WHAT NEEDS TO BE DONE:
Copy, from the data below, each line that has the word "over".

Start of THE DATA

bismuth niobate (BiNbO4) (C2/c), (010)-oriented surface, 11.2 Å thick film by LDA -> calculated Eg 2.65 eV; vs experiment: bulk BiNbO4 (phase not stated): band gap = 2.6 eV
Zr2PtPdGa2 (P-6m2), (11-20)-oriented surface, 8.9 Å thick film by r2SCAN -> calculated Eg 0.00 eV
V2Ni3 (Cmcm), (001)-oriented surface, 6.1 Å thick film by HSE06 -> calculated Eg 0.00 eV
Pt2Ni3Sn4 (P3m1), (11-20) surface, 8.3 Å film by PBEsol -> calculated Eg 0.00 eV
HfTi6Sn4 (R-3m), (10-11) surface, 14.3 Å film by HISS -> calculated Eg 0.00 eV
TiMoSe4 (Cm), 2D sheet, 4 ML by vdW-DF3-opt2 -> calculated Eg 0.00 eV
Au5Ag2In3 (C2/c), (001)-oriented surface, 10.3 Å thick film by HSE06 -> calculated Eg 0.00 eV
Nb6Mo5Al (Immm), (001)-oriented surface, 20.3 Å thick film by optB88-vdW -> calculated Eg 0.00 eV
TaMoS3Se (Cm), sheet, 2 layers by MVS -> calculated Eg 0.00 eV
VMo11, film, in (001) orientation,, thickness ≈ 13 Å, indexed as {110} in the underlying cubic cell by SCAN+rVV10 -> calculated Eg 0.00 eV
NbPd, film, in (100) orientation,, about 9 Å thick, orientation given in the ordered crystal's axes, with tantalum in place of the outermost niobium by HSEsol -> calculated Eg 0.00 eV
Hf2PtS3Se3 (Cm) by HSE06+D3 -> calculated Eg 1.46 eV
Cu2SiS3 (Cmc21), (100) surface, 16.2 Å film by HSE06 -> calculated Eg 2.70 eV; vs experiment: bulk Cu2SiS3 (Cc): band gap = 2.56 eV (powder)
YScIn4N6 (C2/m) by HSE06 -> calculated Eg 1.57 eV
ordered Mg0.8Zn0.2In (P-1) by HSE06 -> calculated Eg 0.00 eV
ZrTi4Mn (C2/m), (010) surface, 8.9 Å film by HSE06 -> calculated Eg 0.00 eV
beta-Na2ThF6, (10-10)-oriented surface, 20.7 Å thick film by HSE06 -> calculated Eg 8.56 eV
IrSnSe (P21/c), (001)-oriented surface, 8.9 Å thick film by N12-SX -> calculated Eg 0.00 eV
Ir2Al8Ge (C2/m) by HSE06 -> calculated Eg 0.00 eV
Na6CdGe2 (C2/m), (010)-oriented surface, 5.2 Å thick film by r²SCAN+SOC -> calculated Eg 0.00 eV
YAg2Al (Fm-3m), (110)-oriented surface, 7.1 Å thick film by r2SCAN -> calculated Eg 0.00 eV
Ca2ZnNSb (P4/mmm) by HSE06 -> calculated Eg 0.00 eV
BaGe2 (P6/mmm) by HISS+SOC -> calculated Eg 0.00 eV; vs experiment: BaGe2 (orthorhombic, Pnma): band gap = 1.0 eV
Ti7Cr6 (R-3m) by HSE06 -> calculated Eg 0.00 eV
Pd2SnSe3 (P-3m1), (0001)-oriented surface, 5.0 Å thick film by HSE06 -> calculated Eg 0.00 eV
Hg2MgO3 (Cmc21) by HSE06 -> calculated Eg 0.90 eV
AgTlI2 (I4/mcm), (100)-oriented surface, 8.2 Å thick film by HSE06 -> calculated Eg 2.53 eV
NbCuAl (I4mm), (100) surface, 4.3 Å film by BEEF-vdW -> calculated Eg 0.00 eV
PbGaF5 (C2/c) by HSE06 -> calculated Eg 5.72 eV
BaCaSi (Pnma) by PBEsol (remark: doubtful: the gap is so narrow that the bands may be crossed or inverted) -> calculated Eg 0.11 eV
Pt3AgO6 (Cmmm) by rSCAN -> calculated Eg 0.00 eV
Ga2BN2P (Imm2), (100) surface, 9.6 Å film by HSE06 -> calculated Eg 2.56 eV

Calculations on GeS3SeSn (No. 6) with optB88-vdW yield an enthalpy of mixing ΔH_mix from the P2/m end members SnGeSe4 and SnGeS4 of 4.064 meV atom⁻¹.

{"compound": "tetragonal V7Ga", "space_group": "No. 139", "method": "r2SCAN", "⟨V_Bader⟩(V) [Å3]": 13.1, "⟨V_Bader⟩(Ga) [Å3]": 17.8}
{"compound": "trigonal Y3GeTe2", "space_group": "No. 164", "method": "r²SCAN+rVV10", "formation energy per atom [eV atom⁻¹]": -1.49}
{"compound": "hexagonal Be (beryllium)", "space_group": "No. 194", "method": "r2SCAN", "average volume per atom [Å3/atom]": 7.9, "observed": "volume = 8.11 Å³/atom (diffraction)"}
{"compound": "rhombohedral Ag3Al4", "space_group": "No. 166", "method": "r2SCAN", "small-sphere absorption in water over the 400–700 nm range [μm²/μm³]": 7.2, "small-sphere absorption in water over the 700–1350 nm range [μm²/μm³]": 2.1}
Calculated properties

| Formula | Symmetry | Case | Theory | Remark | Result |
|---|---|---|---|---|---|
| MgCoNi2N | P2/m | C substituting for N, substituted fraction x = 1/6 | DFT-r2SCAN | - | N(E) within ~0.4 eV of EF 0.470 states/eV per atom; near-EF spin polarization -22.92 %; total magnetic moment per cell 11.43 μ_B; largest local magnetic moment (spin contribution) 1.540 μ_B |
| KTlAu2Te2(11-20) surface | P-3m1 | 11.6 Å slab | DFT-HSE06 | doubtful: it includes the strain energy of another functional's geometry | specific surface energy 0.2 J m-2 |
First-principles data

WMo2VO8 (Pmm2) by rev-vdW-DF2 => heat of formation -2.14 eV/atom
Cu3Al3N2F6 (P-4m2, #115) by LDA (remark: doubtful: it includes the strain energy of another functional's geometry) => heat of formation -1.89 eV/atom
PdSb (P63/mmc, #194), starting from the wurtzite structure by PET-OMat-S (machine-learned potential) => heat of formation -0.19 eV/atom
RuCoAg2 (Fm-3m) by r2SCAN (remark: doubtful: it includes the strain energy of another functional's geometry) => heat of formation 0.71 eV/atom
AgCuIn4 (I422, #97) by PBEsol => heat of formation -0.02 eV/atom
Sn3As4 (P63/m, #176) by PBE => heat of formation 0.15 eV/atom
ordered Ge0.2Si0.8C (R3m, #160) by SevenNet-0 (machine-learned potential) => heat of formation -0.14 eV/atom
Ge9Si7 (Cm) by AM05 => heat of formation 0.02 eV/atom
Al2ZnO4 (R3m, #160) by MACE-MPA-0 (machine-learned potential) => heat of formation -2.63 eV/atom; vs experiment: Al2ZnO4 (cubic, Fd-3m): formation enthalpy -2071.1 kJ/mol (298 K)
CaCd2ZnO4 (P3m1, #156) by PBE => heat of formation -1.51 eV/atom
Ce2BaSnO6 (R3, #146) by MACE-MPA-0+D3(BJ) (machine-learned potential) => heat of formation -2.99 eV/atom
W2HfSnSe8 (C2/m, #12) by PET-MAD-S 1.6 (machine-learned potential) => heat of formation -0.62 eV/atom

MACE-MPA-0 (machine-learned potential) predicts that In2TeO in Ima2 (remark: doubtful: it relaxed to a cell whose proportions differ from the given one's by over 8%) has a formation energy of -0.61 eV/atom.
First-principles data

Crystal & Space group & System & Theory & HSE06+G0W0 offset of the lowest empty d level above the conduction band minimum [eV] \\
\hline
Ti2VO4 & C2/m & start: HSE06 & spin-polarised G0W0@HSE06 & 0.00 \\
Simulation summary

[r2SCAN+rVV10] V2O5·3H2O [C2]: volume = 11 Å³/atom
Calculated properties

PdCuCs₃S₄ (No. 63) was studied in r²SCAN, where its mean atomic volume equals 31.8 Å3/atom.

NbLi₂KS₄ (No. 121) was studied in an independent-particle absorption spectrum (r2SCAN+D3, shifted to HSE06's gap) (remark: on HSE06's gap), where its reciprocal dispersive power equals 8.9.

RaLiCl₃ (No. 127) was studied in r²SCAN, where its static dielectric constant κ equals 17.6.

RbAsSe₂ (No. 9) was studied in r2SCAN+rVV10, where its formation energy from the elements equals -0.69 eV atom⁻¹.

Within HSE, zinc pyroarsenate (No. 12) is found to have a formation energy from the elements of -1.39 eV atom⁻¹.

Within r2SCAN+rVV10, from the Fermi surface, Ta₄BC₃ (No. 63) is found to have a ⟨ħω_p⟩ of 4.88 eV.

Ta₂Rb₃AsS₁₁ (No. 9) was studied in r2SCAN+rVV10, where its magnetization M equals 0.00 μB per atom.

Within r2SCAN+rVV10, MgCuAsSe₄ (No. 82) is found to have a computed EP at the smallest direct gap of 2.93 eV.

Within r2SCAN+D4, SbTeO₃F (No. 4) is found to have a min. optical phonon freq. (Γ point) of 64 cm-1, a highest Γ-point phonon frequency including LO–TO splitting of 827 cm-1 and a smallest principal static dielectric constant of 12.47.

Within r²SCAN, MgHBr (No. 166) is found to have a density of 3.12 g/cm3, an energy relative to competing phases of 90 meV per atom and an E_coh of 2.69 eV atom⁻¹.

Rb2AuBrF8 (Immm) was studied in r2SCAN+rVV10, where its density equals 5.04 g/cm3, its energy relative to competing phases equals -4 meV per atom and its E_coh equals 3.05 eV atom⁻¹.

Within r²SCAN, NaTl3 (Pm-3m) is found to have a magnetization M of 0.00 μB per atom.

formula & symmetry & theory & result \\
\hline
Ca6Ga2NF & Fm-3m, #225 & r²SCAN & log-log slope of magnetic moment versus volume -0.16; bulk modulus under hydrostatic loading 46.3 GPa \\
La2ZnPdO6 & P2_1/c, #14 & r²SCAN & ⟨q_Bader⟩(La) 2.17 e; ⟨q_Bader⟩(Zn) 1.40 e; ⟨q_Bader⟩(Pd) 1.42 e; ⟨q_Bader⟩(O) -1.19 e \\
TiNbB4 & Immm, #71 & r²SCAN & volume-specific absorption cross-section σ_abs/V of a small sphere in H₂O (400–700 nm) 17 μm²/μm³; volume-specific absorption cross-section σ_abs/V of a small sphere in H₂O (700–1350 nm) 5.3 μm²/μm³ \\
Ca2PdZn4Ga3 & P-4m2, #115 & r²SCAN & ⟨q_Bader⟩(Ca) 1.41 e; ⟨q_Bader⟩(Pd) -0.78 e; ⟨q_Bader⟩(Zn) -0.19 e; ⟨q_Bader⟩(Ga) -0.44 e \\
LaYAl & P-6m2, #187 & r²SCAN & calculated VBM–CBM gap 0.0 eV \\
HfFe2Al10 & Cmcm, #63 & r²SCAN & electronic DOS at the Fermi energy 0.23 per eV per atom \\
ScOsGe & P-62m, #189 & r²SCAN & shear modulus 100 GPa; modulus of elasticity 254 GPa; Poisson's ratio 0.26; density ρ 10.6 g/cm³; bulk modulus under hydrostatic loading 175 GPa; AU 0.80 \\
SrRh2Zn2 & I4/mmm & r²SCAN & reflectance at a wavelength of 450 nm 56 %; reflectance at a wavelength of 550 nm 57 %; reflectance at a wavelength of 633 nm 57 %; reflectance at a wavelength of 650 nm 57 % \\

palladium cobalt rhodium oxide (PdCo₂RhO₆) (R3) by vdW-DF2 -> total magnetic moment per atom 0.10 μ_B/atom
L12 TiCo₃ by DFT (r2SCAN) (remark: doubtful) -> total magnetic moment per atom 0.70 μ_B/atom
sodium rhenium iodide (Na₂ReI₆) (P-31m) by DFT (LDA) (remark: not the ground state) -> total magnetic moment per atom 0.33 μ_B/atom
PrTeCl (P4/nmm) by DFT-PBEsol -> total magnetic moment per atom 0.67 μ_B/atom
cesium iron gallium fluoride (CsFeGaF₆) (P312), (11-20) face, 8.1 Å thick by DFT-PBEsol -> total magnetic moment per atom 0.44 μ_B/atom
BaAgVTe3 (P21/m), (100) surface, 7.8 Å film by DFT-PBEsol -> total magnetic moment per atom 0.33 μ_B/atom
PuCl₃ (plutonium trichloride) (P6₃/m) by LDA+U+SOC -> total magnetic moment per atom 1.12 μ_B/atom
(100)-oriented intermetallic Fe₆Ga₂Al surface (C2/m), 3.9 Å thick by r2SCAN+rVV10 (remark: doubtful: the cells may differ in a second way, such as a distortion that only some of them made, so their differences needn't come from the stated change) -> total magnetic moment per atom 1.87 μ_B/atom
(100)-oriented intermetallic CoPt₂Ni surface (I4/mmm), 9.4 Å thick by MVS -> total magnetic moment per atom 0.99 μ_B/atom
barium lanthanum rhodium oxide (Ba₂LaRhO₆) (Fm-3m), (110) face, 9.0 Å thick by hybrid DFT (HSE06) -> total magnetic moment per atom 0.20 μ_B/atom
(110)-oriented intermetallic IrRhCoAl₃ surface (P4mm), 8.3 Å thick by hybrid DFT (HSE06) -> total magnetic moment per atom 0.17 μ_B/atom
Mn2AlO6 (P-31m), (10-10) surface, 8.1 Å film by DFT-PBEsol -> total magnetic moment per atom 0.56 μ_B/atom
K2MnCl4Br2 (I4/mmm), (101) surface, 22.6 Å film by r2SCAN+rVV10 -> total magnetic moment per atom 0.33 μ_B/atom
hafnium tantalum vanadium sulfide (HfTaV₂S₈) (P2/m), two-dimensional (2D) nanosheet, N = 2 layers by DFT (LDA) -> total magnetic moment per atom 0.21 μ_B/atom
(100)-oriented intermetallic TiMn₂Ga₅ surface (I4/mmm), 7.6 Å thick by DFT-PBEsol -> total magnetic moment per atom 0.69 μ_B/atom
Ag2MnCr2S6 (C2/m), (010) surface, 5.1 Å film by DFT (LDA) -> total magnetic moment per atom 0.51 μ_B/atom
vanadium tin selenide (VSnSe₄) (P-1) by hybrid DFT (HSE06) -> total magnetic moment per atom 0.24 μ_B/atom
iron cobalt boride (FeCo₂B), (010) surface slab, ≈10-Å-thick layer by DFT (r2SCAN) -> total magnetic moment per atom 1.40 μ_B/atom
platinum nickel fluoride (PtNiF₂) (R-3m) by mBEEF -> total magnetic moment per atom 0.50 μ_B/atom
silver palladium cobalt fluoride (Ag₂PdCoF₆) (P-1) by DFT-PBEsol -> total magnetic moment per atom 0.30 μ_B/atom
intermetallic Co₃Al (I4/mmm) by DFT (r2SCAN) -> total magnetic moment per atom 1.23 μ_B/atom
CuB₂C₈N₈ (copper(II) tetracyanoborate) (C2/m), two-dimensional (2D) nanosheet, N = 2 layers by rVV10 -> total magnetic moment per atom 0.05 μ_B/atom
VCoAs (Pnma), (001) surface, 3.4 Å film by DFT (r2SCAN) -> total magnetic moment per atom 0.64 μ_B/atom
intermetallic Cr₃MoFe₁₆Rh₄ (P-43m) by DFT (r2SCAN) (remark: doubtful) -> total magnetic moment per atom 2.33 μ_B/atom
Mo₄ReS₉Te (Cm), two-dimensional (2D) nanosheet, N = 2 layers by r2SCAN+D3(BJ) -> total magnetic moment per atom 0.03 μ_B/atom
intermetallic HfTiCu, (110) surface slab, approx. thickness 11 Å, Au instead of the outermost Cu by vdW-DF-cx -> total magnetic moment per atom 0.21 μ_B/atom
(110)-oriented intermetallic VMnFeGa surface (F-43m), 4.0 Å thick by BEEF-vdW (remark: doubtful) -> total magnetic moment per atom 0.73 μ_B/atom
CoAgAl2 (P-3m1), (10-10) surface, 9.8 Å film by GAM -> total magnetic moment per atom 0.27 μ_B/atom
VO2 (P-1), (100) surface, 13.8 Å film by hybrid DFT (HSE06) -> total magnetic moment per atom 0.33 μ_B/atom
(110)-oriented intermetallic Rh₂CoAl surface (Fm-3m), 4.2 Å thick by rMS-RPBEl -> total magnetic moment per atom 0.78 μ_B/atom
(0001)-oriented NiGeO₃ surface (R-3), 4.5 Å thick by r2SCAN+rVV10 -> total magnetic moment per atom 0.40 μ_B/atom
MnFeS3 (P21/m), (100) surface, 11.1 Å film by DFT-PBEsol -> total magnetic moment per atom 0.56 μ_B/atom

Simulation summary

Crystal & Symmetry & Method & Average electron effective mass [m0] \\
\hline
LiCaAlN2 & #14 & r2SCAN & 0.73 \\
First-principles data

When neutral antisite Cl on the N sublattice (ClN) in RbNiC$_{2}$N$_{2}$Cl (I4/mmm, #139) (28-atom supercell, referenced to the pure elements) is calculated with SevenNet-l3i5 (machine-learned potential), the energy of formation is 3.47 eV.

End of THE DATA

EXERCISE RESULT:
{"compound": "rhombohedral Ag3Al4", "space_group": "No. 166", "method": "r2SCAN", "small-sphere absorption in water over the 400–700 nm range [μm²/μm³]": 7.2, "small-sphere absorption in water over the 700–1350 nm range [μm²/μm³]": 2.1}
MACE-MPA-0 (machine-learned potential) predicts that In2TeO in Ima2 (remark: doubtful: it relaxed to a cell whose proportions differ from the given one's by over 8%) has a formation energy of -0.61 eV/atom.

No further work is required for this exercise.